What the task requires:
In the listing that follows, count every line with the word "BLYP" in it and write only the total.

Source information:
....................

Computed values

compound, symmetry, experiment, functional, remark, volume [A^3/atom]
scheelite-type BaO4W, No. 88, -, AM05, -, 16.8
Br2Hg3Se2, No. 12, volume 28.79 Å³/atom (diffraction), GGA-PBEsol, -, 28.9
red bronze KMo3O9, -, volume 13.59 Å³/atom (diffraction), HSEsol, -, 13.7
B2S3-I, -, volume 20.04 Å³/atom (diffraction), LAK, -, 20.8
D022 Pt3V, No. 139, volume 14.58 Å³/atom (diffraction), rVV10, -, 15.4
Cs2HgS8Sn3, No. 19, "volume 30.25 Å³/atom (293 K, diffraction)", BLYP, it relaxed far from the starting structure, 39.7
defect chalcopyrite CdGa2S4, -, volume 22.37 Å³/atom (diffraction), HSE06, -, 23.1
HfRh3, No. 221, volume 14.96 Å³/atom (diffraction), AM05, -, 14.7
pyrite FeS2, -, volume 13.24 Å³/atom (diffraction), LDA, -, 12.3
honeycomb IrNa2O3, -, -, SCAN, -, 11.1
marcasite-type RuSb2, -, volume 21.05 Å³/atom (diffraction), BLYP, -, 23.3
InNaSe2, No. 166, volume 23.79 Å³/atom (diffraction), HSE06+D3, -, 22.6
kagome-staircase Ni3O8V2, -, volume 10.65 Å³/atom (diffraction), optB86b-vdW, -, 10.5
wurtzite-stannite Cu2CdGeS4, Pmn21, volume 19.85 Å³/atom (diffraction), BEEF-vdW, -, 20.9
calcite-type BFeO3, -, volume 8.95 Å³/atom (diffraction), GGA-PBEsol, -, 8.8
ZnIn2Te4, I-4, -, GGA-PBEsol, -, 32.8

Formula; Symmetry; System; Theory; Remark; Result; measured
NbCuIn2; P4/mmm; -; r²SCAN; -; "ρλ figure of merit for basal-plane transport 20.88 10⁻¹⁶ Ω m²; ρλ along the c-axis 20.66 10⁻¹⁶ Ω m²"; -
Al4NP2Sb; P3m1; fixed Ga4NP2Sb cell; HSE; -; theoretical E_gap 0.00 eV; -
CsKS; P42/mmc; -; GGA-PBEsol; without LO-TO splitting; highest-frequency Γ mode without LO–TO splitting 179 cm-1; -
wurtzite CdSe; P63mc; +0.8% (11-20) biaxial strain; GGA-PBEsol; -; theoretical E_gap 0.47 eV; unstrained CdSe (P63mc): band gap 1.8 eV (0 K)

Computed values

crystal & space group & case & functional & remark & substitution energy [eV] \\
\hline
tetragonal KNb$_{4}$O$_{5}$F & P4/mmm & N substituting for O (4-fold site), 1 in 15 & r²SCAN & - & 2.5 \\
beta-Li$_{3}$PO$_{4}$ & - & Sn substituting for P, 1 in 4 & WC & doubtful: it includes the strain energy of another functional's geometry & 7.1 \\
tetragonal ZnAlGaSe$_{4}$ & I$\bar{4}$ & Ge substituting for Ga, 1 in 5 & PET-OMat-S (machine-learned potential) & - & 1.4 \\
monoclinic SnGeO$_{4}$ & P2/c & H substituting for O (next to 1 Ge and 2 Sn), 1 in 16 & r²SCAN & - & 4.8 \\
hexagonal YRu$_{3}$B$_{2}$ & P6/mmm & Ti substituting for Y, 1 in 6 & LDA & doubtful: it includes the strain energy of another functional's geometry & 0.9 \\
rhombohedral HfZrCN & R3m & Mo substituting for Hf, 1 in 7 & r2SCAN+SOC & doubtful: it includes the strain energy of another functional's geometry & 2.7 \\
triclinic Sb$_{4}$Se$_{3}$Te$_{3}$ & P$\bar{1}$ & P substituting for Se (6-fold site), 1 in 9 & PBE+D3(BJ) & doubtful & 1.1 \\
monoclinic TiAl & C2/m & vanadium substituting for Ti, 1 in 18 & GGA-PBEsol & - & 0.6 \\
zincblende AlN & - & Se substituting for N, 1 in 27 & PET-OMat-S (machine-learned potential) & - & 3.7 \\
TaNbO5 & Pm & Mo substituting for Nb, 1 in 4 & TPSS & doubtful: it includes the strain energy of another functional's geometry & 2.5 \\
monoclinic Mg$_{2}$Zn$_{2}$SiGeS$_{8}$ & C2/m & In substituting for Zn, 1 in 4 & GGA-PBEsol & - & -0.2 \\
orthorhombic NbMo$_{3}$S$_{8}$ & Pmm2 & Al substituting for Mo (site 1 of 3), 1 in 6 & r2SCAN+D3(BJ) & - & 3.1 \\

....................

Exercise answer:
2